So, for the time being, Derelict is on the back burner, and I’m making Zosias my primary writing project.

Right, that about covers it for now. Current music: A Thousand Miles, by Vanessa Carlton. Er, no, now it’s Haru Natsu Aki Fuyu Daisukki, by Mini Mori. For future reference, these songs do not pair well. Also, wtf is the latter doing in my playlist or, you know, on my computer? Sometimes listening to old music collections is dangerous.

Literary Sketching

Thursday, December 1st, 2011

A couple of days ago, Jay Lake posted on his blog about deliberate practice, and the literary equivalent of doodling in a sketchpad. This is a topic near and dear to my heart; it’s something I’ve been trying to do off and on for some time now, in one way or another, sometimes knowingly and sometimes not. It’s what I use 750words for, mostly; sometimes I just use it as a journal, but more and more often it’s where I throw up the first drafts of blog posts and scenes. That’s where I’m writing this, right now, as a matter of fact.

I find the practice of literary sketching to be very valuable. Sometimes I’m not sure what I want to say, or how I want to say it, or if I want to say it, or if saying what I think I mean will just end up making me look like a jackass. Often, I’ve let this prevent me entirely from blogging about something, because I never got myself to commit to writing it. The solution, of course, is to just write it out and see what happens. Scalzi talked about something similar last month when he was talking about being thankful for writing:

“This organizing and structuring that comes through writing comes in handy for me, because it means that I have an outlet to express thoughts I have that run deeper than “I have to take out the trash.” My wife understands this perfectly well; on more than one occasion, after I’ve completely fumbled expressing something to her, she’s said to me “you need to go write that out.” And I do and then I actually have a way to express that idea, so that the next time I try to verbalize it, I have a framework and a method that doesn’t involve increasingly wild hand gestures and the use of the phrase “you know?” every five or six words. Writing makes me a better verbal communicator, funny as that sounds.”
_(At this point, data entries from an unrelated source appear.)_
Al 6.873 -1.97 -6.233
Al 4.559 -3.119 -5.686
Te 5.506 -5.504 -5.06
Te 5.418 0.03 -5.074
C 8.226 -2.757 -5.037
C 2.761 -2.685 -4.945
Al 3.47 -6.794 -3.793
Al 7.503 -4.129 -3.778
Al 8.94 -1.375 -3.799
Al 7.472 1.348 -3.821
Al 3.489 4.107 -3.82
Al 3.446 -1.319 -3.694
Ag 11.514 -5.922 -2.791
Te 5.482 -2.744 -2.574
Te 10.931 -2.713 -2.559
C 8.182 -0.022 -2.577
Te 5.45 2.699 -2.604
C 8.146 5.414 -2.57
Te 5.482 -8.184 -2.54
C 2.745 -5.452 -2.53
C 8.237 -5.502 -2.549
C 2.705 0.043 -2.523
Al 6.752 4.73 -1.352
Al 6.853 -6.205 -1.298
Al 9.601 -4.765 -1.261
Al 4.127 -4.723 -1.292
Al 1.362 -0.721 -1.29
Al 6.835 -0.748 -1.302
Al 4.113 0.725 -1.314
Al 9.558 0.698 -1.33
Te 8.112 2.699 -0.279
C 5.483 -5.477 -0.058
Te 8.204 -2.781 -0.105
Te 2.737 -2.726 -0.071
C 5.447 -0.032 -0.075
Te 8.198 -8.186 -0.025
C 10.892 0.012 -0.035
Al 6.189 -4.095 1.191
Al 4.735 -1.385 1.197
Al 10.159 -1.366 1.21
Al 6.197 1.306 1.191
Al 10.204 -6.804 1.268
Te 8.089 -0.259 2.443
Te 8.196 -5.454 2.451
Al 6.751 -2.069 3.764
C 8.198 -2.701 4.977

One interstitial Ag atom (AgAl24C12Te12, atomic moments summing to 0.2 μB), relaxed in r2SCAN:
49
Lattice="2.7266 -8.1799 -5.0212 2.7266 8.1799 -5.0212 8.1799 -2.7266 5.0212" pbc="T T T"
C 5.402 -2.741 -7.553
Al 6.751 -1.978 -6.306
Al 4.106 1.963 -6.309
Al 4.1 -3.426 -6.219
C 8.085 -2.75 -5.08
Te 5.461 -5.443 -4.996
C 2.723 -2.709 -4.989
C 13.617 -2.73 -4.996
Te 5.411 -0.015 -5.045
Te 10.862 -0.005 -4.985
C 2.768 2.673 -5.013
C 8.155 2.735 -5.029
Te 5.439 5.458 -4.998
Al 8.827 -1.406 -3.865
Al 3.457 -6.806 -3.762
Al 7.434 -4.095 -3.759
Al 12.863 -4.086 -3.755
Al 7.412 1.355 -3.819
Al 3.459 4.083 -3.76
Al 8.907 -6.786 -3.714
Al 3.475 -1.386 -3.716
Al 2.089 1.29 -3.695
C 8.136 -0.038 -2.625
Te 5.441 -8.172 -2.521
C 2.731 -5.444 -2.514
C 8.163 -5.435 -2.473
Te 5.469 -2.721 -2.494
Te 10.858 -2.712 -2.522
Te 5.44 2.689 -2.548
C 8.13 5.46 -2.526
C 2.758 -0.044 -2.438
Al 9.892 0.43 -1.815
Al 4.077 -4.7 -1.255
Al 6.829 -0.715 -1.272
Al 6.69 4.768 -1.344
Al 6.798 -6.179 -1.239
Al 9.534 -4.705 -1.218
Al 1.364 -0.738 -1.199
Al 4.108 0.747 -1.211
C 5.48 0.021 0.023
Te 8.071 2.977 -0.034
Te 8.174 -2.72 0.055
Ag 8.719 0.466 0.326
Al 10.163 -6.797 1.276
Al 6.142 -4.082 1.254
Al 4.719 -1.333 1.258
Te 8.166 -5.406 2.507
Te 8.101 -0.023 2.805
Al 6.726 -2.088 3.832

I work the same way. I’m very text-oriented: I’m the sort of person who gets irritated when someone tries to read me the text off a Magic card aloud, because I can’t make heads or tails of it until I actually read it. Apparently it works the same way with stuff in my head; I never thought about it that way before, but there you go. And really, what excuse do I have for not realizing this sooner? Since it springs immediately to mind, I apparently know about the E. M. Forster quote, “How do I know what I think until I see what I say?”

Another example of the benefits of textual doodling: when Kat and I were first dating – the first, oh, six months or so I’d guess – I had a document entitled Notes To Me, which I’d basically pop open and scribble in whenever my mind was wandering*. Later, I’d hand it to Kat so she could read my random mind wanderings, which she would annotate and we would discuss. Sometimes these discussions would be verbal, but very often they took the form of what we called “Quiet Clicky Conversations,” where we’d pass our (er, well, my) laptop back and forth and type at each other. This had the advantages not only of being more private**, but also made it easier for us to discuss a lot of things – we were both fairly socially awkward, and I don’t know how we ever would have gotten to the point of being able to talk verbally about everything if it hadn’t been for that intermediate step. Also, as previously noted, sometimes writing your thoughts out really helps you notice when you’re being a jackass, a state of being which I know I was guilty of many times but which I cannot recall Kat ever having occupied.

I think of this sort of thing as disposable writing. I write with the knowledge that what I’m writing isn’t going out in public, so I’m free to just write it out and not worry about anything. Then, if I accidentally write something I really like, I can salvage it. This is good practice for novel revision, which is often a long process of taking lots and lots and lots of work and dumping it in the bin. It’s valuable to have written it, but throwing it out still stings. Sometimes, though, you don’t know if something will work until you try it; it’s better to try it, because it might work really well, but you shouldn’t get too attached because if you adhere to the policy of trying all the stuff you’ll find that most of it doesn’t work out. That’s been my experience, anyway.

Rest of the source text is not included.